There are lots of factors attributable to this popularity: they can be escapist, or social. Role playing games can act as a kind of digital dress-up box, where players can try on different identities, and immerse themselves in fictional worlds. The competitive edge of some games is thrilling: whether you’re playing against your friends, or working your way through a solo campaign, the taste of victory is sweet. And other games offer something slightly different: they engage players emotionally and philosophically, not just strategically. 

2020 has seen the release of some really incredible games about death. Surprisingly, this probably isn’t a reflection on the year we’ve had – games take a long time to make, usually much longer than a year – but these games can be a salve, in a year when so many of us have experienced loss in some way. Some of them are fun and exciting, offering a lighthearted look at a grave (no pun intended) topic, while others are more reflective, using the interactive medium to engage players in real questions about grief, and what it means to move on. 

I AM DEAD, Hollow Ponds 

Look, the title sort of says it all. The only puzzle game on this list, I Am Dead is a beautiful, gentle puzzle adventure set (it will shock you to learn) in the afterlife. Here, you play as recently deceased museum curator Morris Lupton, who is tasked with finding several lost ghosts on his island home of Shelmerston. Accompanied by his dog Sparky, Lupton uses his  ghostly powers to move through objects, learn the island’s secrets, and draw out secret histories and memories from objects.

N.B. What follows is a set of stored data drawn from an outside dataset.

Computed values

[DFT-PBEsol] Nb₄BCTe₂ (P3̄m1): volume = 16.1 Å³/atom
[PBEsol+D3(BJ)] SnZnSi₂O₆ (C2/c): calculated smallest direct gap = 3.281 eV
[DFT-PBEsol] LaIn₂N₃ (P3̄m1) (remark: doubtful): hole mass (harmonic mean over directions) = 0.552 m_e
[MACE-MPA-0 (machine-learned potential)] LaSn3 (Pm-3m), on the lattice of LaPb3: lowest optical phonon at the zone centre (negative if imaginary) = 26.69 cm⁻¹
[DFT (LDA)] Cd5Zn3S7Se (P3m1): calculated smallest direct gap = 0.428 eV
[revPBE] WN (P6₃/mmc) (remark: doubtful: it includes the strain energy of another functional's geometry): energy relative to the WC type structure = -96.86 meV/atom
[DFT-PBEsol] ordered Ge₀.₅Si₀.₅O₂ (P2₁), under an applied pressure of 4 GPa: calculated smallest direct gap = 4.487 eV
[DFT-r2SCAN] Mn (Im3̄m): net magnetic moment = 1.18 μB/atom
[WC] GeSi₅ (P3m1): formation energy = 0.00 eV/atom
[PET-OMAD-S+D3(BJ) (machine-learned potential)] B₂NP (Cmm2), under an applied pressure of 3 GPa: volume = 11.1 Å³/atom
[DFT-r2SCAN] A15 V3Si (Pm-3n), +1% biaxial strain in the (111) plane, other dimensions held: mean distance to the nearest neighbour = 2.424 Å, shortest distance from Si to its first shell of neighbours = 2.632 Å, longest distance from Si to its first shell of neighbours = 2.633 Å
[DFT-PBE] ZrPtSe4, sheet: electron affinity = 4.67 eV
[PBE+D3(BJ)] TiSn2S3Se3 (P3m1), -0.75% biaxial strain in the (0001) plane: strain normal to the (0001) plane = 0.570 %
[DFT-PBE] W₂TiVO₈ (Immm) (remark: not the ground state): volume = 10.9 Å³/atom
[PBE+U] MgFeGaO4 (Ccc2): volume = 13.5 Å³/atom
[PBE+D3(BJ)] TiMoS₂Se₂ (P3m1), -1.5% uniaxial strain parallel to [11̄00]: calculated band gap = 0.00 eV
[DFT-PBE] delafossite CuInO2 (R-3m), +2.25% biaxial strain in the (0001) plane, other dimensions held (remark: without LO-TO splitting): highest zone-center phonon frequency = 596 cm-1; vs experiment: unstrained CuInO2 (3-layer polytype, R-3m): highest zone-centre phonon 678 cm⁻¹ (powder, Raman)
[MACE-MPA-0+D3(BJ) (machine-learned potential)] ordered Cd₀.₅Hg₀.₅S (P4̄m2): volume = 25.7 Å³/atom
[MACE-MPA-0 (machine-learned potential)] MoNbSeTe₃ (P3m1) (remark: doubtful: it includes the strain energy of another functional's geometry): formation energy = -0.49 eV/atom
[DFT-PBE] AlGaZnO₄ (R3m), -3% uniaxial strain parallel to [112̄0]: calculated smallest direct gap = 1.730 eV
[DFT-PBE] WGeO₄ (Pnna), biaxially strained by +0.5% in the (010) plane: hole mass (harmonic mean over directions) = 2.998 m_e, energy relative to the unstrained cell = 0.182 meV/atom, mean in-plane stress, positive in tension = 0.750 GPa
[DFT-PBEsol] AgAsO₂ (P4mm), under an applied pressure of 1.5 GPa (remark: doubtful): lattice constant c = 3.857 Å
[DFT-PBEsol] KZn₄As₃ (P4/mmm): lowest optical phonon at the zone centre (negative if imaginary) = 31.40 cm⁻¹
[SevenNet-0 (machine-learned potential)] ordered BaSi₁.₅Ge₀.₅ (C222): volume = 26.9 Å³/atom
[DFT-PBEsol] HfPtSi₄ (Amm2), with the lattice vectors of TiPtSi₄: mean distance to the nearest neighbour = 2.540 Å, mean distance from the Hf site to its 10 nearest neighbours = 2.708 Å
[rev-vdW-DF2] ZnGeO₂ (Pnma): density = 4.414 g/cm³, mean distance to the nearest neighbour = 1.986 Å, lattice constant a = 5.611 Å, lattice constant b = 4.065 Å, lattice constant c = 11.22 Å, mean distance from the Zn site to its 4 nearest neighbours = 2.034 Å
[DFT-r2SCAN] ZnSnN₂ (Pm): formation energy = 0.01 eV/atom
[SevenNet-l3i5 (machine-learned potential)] CoNiCuAl (I4̄m2): bulk modulus = 196 GPa
[DFT-PBEsol] NiBi₄ (P4/nbm): volume = 26.4 Å³/atom
[DFT-PBE] TiReSe4 (P-6m2): density of states within about 0.2 eV of the Fermi level = 0.639 states/eV per atom, spin polarisation near the Fermi level = 35.61 %, largest spin moment on one atom = 0.358 μB
[DFT-r2SCAN] K₂Ca₂AsSb (P4mm) (remark: doubtful: it includes the strain energy of another functional's geometry): formation energy = -1.00 eV/atom
[GFN1-xTB (tight binding)] ordered In₀.₇₅Ga₀.₂₅N (Pm), +2.4% shear, axes [010] and [100]: energy relative to the unstrained cell = 0.783 meV/atom, shear stress = 0.649 GPa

I Am Dead is a deeply whimsical experience. It’s as pretty as a picture book, with a quiet loveliness that both comforts and tugs at the heartstrings. Here, death is a comfortable backdrop to a gentle, supernatural tale that dwells on the intimacy of objects, and the material connections that make us who we are. Whether you’re looking for a relaxed puzzle experience, or an affecting meditation the ways we come to know and understand each other, in life and in death, this is the game for you. 


Spiritfarer is another game set in the afterlife — but this time, you’re part of the team running the place. In this beautiful 2D game, you play as the newly-appointed Spiritfarer, who ferries the dead around on your customisable boat, fulfilling their last requests so they can rest easy. While the game looks and moves like a platform adventure game, most of the time playing is spent foraging for materials, growing a garden, cooking, managing resources, and keeping your otherworldly passengers happy while chipping away on the bigger quests. The artstyle is stunning, and the game feels designed to soothe. In Spiritfarer, death isn’t something to avoid or defeat; it’s a comfortable inevitability, to be approached with curiosity, generosity, kindness, and patience.


This visual novel turned heads on release for its singular, cinematic art style, which won an  Australian Game Developer Award for Art, and its snappy dialogue. Set in a Carlton cafe where the recently deceased spend their last 24 hours on earth, it perfectly balances humour with heartfelt. The game isn’t miserable, and it’s afraid to get silly – a trio of ghostly robots separate the chapters, and the writing is defined by a dry humour that feels deeply Australian – but it’s also one of the most thoughtful, moving games I’ve played about loss.

Read more: Indie games let you experience Melbourne despite lockdown

As you spend that oh-so-limited period of time with this host of fully realised characters, Necrobarista delivers a powerful narrative about grief and letting go, within a sleek, sassy framework of great writing and gorgeous art. If you’re looking for a game that might convince someone that games are art, I can’t recommend Necrobarista more highly. 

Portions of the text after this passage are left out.